Try it: Nothing below is to be printed except the lines between the line holding "N -2.397 2.41 35.309" and the line holding "Ca -2.396 2.411 47.596", inclusive, each exactly as it appears.

Exercise data:
****************************************

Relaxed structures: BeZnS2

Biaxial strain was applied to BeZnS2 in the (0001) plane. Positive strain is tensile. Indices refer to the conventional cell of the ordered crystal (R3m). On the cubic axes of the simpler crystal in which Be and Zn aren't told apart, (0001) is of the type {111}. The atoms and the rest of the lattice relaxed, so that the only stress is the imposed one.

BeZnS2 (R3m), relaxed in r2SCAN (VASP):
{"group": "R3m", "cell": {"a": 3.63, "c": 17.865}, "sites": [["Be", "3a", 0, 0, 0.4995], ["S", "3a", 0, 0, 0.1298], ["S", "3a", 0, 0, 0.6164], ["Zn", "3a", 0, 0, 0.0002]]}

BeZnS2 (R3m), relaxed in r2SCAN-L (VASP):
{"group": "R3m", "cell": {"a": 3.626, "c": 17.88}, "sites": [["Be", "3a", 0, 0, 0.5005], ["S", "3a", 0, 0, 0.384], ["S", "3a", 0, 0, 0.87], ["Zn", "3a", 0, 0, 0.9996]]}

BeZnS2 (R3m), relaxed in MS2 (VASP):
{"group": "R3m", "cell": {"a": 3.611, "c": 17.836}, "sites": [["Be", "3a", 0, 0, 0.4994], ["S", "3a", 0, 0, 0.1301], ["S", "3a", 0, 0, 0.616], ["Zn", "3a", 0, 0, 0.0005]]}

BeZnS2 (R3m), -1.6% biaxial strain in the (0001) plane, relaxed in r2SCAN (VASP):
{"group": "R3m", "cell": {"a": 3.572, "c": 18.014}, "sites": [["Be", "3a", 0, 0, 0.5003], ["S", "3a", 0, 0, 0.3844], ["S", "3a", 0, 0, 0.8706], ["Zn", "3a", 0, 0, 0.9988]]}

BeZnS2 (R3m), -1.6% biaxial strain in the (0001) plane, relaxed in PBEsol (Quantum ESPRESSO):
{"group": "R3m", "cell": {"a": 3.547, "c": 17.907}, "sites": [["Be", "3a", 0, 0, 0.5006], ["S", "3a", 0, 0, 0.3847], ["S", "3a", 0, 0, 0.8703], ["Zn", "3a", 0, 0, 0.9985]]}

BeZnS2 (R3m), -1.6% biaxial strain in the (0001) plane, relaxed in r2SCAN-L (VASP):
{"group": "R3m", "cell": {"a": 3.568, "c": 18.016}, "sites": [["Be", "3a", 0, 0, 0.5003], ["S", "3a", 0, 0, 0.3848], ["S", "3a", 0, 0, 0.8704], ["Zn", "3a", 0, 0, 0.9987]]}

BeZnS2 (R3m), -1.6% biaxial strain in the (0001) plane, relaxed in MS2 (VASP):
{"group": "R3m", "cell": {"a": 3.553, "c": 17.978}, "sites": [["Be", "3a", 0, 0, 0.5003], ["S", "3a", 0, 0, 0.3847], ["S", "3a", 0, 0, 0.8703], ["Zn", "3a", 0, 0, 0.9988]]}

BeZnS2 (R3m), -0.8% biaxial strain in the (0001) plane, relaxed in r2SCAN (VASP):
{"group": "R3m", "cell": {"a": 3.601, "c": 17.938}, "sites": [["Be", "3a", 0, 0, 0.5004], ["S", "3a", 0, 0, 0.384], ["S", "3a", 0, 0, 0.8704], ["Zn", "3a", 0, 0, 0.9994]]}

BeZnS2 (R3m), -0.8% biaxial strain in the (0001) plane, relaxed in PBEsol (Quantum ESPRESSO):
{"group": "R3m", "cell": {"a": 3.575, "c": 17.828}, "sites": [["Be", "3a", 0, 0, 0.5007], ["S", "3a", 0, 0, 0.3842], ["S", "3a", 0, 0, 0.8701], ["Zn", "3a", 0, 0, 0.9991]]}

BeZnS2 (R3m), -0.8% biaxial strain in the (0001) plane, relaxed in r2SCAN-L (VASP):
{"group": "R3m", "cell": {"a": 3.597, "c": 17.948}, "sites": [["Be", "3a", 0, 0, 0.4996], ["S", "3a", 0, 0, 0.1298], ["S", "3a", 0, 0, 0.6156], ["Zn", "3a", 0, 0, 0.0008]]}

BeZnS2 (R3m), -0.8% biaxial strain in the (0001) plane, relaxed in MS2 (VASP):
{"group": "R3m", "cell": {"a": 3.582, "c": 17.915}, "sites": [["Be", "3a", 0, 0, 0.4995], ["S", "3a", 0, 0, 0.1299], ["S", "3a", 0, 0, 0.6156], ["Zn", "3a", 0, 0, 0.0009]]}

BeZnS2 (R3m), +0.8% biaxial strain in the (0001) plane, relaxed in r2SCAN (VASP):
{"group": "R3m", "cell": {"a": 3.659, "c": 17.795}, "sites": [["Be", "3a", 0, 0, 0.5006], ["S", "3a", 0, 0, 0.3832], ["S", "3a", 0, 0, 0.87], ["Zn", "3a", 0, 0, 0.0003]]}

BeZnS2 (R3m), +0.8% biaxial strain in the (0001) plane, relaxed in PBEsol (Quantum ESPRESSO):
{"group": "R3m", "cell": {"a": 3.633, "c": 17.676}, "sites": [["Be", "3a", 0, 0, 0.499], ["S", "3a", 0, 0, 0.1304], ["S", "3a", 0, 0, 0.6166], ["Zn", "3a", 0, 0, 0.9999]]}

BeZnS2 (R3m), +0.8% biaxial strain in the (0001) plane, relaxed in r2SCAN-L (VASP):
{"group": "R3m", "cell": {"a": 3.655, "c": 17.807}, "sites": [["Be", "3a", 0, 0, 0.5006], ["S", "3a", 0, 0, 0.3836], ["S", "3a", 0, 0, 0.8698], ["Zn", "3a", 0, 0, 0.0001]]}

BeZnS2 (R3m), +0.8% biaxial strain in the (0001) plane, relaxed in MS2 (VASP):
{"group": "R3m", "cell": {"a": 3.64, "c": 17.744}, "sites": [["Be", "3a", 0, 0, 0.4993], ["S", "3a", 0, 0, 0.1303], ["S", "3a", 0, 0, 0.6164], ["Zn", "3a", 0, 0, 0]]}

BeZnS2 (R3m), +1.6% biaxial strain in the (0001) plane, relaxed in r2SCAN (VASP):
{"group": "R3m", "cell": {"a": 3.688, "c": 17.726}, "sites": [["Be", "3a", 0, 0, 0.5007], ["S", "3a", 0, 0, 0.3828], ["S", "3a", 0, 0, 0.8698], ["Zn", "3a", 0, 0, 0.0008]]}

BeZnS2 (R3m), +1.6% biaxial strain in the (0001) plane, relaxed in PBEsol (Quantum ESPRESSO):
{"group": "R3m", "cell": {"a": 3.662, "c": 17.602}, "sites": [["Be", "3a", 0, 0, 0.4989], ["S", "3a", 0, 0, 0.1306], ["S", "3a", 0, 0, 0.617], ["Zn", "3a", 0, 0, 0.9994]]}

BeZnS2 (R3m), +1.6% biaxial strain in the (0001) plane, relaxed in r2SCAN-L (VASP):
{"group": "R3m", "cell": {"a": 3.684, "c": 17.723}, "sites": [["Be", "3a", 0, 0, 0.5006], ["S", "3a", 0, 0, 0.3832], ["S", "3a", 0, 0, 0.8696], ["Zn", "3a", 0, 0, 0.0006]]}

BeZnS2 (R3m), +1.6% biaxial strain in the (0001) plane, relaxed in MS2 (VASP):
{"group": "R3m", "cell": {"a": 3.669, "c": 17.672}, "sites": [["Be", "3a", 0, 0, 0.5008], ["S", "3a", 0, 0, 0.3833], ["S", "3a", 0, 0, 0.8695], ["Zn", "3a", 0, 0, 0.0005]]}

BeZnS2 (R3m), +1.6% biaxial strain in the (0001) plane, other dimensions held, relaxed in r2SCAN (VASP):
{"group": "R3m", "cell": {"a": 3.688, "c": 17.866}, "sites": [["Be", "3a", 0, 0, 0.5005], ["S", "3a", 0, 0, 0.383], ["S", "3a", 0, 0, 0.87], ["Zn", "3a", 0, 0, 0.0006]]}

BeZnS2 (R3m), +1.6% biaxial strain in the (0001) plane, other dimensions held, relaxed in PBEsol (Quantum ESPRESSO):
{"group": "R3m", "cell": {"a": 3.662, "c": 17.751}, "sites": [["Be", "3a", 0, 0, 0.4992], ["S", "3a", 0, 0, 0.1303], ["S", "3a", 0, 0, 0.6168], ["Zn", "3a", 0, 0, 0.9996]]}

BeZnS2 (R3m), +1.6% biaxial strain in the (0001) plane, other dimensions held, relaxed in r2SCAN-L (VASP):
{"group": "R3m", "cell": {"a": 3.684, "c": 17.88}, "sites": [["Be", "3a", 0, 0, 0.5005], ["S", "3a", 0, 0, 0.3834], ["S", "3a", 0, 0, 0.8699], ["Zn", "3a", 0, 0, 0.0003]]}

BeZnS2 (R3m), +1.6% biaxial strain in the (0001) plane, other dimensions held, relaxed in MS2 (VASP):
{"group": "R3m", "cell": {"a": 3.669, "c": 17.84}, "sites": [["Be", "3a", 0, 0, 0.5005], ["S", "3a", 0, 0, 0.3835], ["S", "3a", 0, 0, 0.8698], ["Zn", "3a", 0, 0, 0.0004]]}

****************************************

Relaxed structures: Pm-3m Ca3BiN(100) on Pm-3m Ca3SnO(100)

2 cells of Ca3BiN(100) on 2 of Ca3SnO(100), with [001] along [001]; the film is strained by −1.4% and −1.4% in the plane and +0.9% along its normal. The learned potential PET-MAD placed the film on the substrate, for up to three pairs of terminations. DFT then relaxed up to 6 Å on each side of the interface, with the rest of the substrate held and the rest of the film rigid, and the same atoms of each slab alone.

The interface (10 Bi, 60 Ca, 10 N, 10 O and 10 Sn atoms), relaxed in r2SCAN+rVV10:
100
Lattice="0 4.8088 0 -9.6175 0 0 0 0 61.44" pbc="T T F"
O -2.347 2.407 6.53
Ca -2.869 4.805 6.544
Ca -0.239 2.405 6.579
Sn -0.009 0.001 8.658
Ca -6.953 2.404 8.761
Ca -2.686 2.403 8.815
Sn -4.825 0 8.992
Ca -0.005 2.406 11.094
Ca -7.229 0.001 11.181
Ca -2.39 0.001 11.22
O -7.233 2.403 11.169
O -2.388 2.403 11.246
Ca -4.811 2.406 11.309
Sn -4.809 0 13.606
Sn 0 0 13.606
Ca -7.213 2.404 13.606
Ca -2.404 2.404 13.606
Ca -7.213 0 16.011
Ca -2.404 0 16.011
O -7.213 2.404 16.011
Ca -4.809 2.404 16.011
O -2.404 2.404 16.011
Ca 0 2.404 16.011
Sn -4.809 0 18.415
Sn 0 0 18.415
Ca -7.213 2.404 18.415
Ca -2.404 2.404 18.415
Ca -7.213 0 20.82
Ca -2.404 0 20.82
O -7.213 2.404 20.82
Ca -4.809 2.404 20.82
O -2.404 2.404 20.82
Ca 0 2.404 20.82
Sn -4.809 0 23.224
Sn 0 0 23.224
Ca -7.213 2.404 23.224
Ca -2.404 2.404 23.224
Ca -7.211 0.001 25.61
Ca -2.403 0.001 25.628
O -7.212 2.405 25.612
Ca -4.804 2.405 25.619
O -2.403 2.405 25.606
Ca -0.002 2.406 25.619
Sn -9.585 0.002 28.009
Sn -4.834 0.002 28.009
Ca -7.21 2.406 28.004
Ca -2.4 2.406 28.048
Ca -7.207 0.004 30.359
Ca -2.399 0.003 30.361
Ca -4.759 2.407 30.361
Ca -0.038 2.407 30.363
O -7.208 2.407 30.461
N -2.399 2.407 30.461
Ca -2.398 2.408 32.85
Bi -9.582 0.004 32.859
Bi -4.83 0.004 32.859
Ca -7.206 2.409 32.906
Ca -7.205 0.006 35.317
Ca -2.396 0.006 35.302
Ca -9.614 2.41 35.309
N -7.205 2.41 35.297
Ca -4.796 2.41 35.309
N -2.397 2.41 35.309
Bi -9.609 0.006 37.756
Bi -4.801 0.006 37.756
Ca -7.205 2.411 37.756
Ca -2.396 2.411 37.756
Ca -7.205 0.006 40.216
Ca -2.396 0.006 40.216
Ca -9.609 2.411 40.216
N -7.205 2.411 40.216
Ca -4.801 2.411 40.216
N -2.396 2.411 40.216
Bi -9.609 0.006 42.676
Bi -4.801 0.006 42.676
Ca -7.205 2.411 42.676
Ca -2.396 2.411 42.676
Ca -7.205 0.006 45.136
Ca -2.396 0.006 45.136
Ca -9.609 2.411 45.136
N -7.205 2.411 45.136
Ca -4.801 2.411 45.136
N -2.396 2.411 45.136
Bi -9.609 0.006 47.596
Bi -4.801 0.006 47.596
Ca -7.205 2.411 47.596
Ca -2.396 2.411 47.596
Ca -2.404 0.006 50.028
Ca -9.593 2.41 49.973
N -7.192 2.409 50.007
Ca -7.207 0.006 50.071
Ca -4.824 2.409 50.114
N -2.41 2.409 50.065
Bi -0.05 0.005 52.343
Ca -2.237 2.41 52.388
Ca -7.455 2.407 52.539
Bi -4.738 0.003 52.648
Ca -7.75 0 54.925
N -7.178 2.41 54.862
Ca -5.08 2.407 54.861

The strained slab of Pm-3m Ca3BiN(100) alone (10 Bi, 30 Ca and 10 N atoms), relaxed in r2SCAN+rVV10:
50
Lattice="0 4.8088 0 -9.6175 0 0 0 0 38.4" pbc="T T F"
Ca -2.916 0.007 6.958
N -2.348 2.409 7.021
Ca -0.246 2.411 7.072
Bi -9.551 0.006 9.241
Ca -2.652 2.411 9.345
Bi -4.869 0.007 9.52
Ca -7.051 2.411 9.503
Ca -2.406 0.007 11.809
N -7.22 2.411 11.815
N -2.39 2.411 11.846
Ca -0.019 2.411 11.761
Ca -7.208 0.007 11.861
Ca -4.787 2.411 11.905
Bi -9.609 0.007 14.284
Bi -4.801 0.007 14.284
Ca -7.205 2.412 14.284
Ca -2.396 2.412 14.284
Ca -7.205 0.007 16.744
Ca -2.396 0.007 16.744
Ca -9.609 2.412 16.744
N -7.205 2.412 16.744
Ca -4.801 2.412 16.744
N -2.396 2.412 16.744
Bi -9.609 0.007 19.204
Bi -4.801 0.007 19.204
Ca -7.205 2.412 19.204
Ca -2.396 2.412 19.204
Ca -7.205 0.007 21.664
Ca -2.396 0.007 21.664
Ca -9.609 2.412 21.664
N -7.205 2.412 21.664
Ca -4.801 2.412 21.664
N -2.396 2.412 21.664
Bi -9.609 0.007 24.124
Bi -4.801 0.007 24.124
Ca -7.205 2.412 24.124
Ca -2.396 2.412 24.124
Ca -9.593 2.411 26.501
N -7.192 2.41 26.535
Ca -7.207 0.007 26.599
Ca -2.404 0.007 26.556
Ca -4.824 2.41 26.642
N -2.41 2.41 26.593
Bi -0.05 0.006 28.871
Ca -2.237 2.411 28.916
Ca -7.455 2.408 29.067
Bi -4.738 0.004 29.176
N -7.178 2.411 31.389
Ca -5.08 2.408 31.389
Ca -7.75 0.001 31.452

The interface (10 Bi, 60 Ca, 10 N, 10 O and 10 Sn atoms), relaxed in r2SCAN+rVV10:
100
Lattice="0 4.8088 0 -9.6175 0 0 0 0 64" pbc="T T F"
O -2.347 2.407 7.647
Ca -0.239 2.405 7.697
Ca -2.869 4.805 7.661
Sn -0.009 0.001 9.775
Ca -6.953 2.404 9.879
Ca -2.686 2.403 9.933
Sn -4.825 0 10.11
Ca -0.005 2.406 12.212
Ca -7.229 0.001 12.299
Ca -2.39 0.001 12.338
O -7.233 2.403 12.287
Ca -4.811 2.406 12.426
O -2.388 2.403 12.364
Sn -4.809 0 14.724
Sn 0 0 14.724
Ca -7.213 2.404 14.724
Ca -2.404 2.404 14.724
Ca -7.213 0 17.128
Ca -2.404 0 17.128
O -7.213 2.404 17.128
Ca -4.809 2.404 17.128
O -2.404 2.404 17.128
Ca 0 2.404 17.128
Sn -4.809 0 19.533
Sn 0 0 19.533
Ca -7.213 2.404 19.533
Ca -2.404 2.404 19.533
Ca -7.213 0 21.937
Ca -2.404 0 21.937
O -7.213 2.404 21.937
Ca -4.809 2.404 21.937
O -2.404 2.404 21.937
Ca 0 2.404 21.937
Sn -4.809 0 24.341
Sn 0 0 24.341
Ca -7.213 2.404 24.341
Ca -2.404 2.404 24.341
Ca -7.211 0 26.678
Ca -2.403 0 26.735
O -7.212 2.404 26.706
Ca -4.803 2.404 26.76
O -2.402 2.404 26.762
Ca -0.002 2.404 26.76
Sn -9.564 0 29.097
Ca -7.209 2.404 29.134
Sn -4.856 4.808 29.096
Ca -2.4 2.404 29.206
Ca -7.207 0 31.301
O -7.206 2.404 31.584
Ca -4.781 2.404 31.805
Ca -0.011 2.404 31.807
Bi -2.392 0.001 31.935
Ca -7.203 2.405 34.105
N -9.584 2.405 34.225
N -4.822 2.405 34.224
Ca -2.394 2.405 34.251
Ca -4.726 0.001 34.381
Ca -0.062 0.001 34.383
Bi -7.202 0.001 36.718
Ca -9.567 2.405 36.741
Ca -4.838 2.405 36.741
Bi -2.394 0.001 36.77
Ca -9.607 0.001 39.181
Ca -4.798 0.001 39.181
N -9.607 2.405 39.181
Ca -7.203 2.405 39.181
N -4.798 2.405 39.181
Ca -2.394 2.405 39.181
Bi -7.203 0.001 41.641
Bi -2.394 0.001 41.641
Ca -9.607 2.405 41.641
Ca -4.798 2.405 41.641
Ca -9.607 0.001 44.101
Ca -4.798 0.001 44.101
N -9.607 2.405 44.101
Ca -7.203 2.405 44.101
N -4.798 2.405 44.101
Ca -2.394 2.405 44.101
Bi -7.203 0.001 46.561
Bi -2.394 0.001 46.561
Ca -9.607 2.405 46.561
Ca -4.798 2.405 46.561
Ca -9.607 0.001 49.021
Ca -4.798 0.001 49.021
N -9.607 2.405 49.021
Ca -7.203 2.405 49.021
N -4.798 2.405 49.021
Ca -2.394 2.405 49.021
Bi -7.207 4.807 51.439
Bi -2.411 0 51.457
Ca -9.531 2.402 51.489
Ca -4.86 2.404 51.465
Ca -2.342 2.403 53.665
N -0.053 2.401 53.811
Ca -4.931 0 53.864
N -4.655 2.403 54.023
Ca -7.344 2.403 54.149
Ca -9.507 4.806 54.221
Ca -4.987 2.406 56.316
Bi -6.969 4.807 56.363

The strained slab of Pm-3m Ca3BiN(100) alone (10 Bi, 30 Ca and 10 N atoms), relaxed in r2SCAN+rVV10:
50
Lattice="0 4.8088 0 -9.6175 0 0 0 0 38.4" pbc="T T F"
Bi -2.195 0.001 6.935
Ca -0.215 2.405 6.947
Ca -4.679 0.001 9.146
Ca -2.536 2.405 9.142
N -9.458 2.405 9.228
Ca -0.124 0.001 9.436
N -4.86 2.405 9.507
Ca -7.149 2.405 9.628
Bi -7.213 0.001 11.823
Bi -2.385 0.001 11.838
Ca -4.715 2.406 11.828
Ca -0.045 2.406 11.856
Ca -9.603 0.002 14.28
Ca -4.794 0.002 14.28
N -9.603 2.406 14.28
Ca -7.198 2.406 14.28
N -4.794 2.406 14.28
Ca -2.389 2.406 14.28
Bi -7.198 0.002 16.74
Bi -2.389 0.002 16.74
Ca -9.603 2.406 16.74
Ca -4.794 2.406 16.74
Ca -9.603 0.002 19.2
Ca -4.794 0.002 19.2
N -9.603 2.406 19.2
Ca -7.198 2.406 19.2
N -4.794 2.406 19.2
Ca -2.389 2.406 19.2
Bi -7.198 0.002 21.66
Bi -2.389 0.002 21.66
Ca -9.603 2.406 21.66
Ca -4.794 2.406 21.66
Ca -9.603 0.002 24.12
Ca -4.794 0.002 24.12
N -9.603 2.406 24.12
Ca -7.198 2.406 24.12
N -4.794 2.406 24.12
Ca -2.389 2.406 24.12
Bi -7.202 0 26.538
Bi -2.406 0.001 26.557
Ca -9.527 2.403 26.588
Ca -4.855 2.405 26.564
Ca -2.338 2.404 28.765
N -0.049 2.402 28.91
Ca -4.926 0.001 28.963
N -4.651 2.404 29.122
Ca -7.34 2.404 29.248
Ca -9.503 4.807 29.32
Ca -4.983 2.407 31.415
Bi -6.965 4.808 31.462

****************************************

Result of this exercise:
N -2.397 2.41 35.309
Bi -9.609 0.006 37.756
Bi -4.801 0.006 37.756
Ca -7.205 2.411 37.756
Ca -2.396 2.411 37.756
Ca -7.205 0.006 40.216
Ca -2.396 0.006 40.216
Ca -9.609 2.411 40.216
N -7.205 2.411 40.216
Ca -4.801 2.411 40.216
N -2.396 2.411 40.216
Bi -9.609 0.006 42.676
Bi -4.801 0.006 42.676
Ca -7.205 2.411 42.676
Ca -2.396 2.411 42.676
Ca -7.205 0.006 45.136
Ca -2.396 0.006 45.136
Ca -9.609 2.411 45.136
N -7.205 2.411 45.136
Ca -4.801 2.411 45.136
N -2.396 2.411 45.136
Bi -9.609 0.006 47.596
Bi -4.801 0.006 47.596
Ca -7.205 2.411 47.596
Ca -2.396 2.411 47.596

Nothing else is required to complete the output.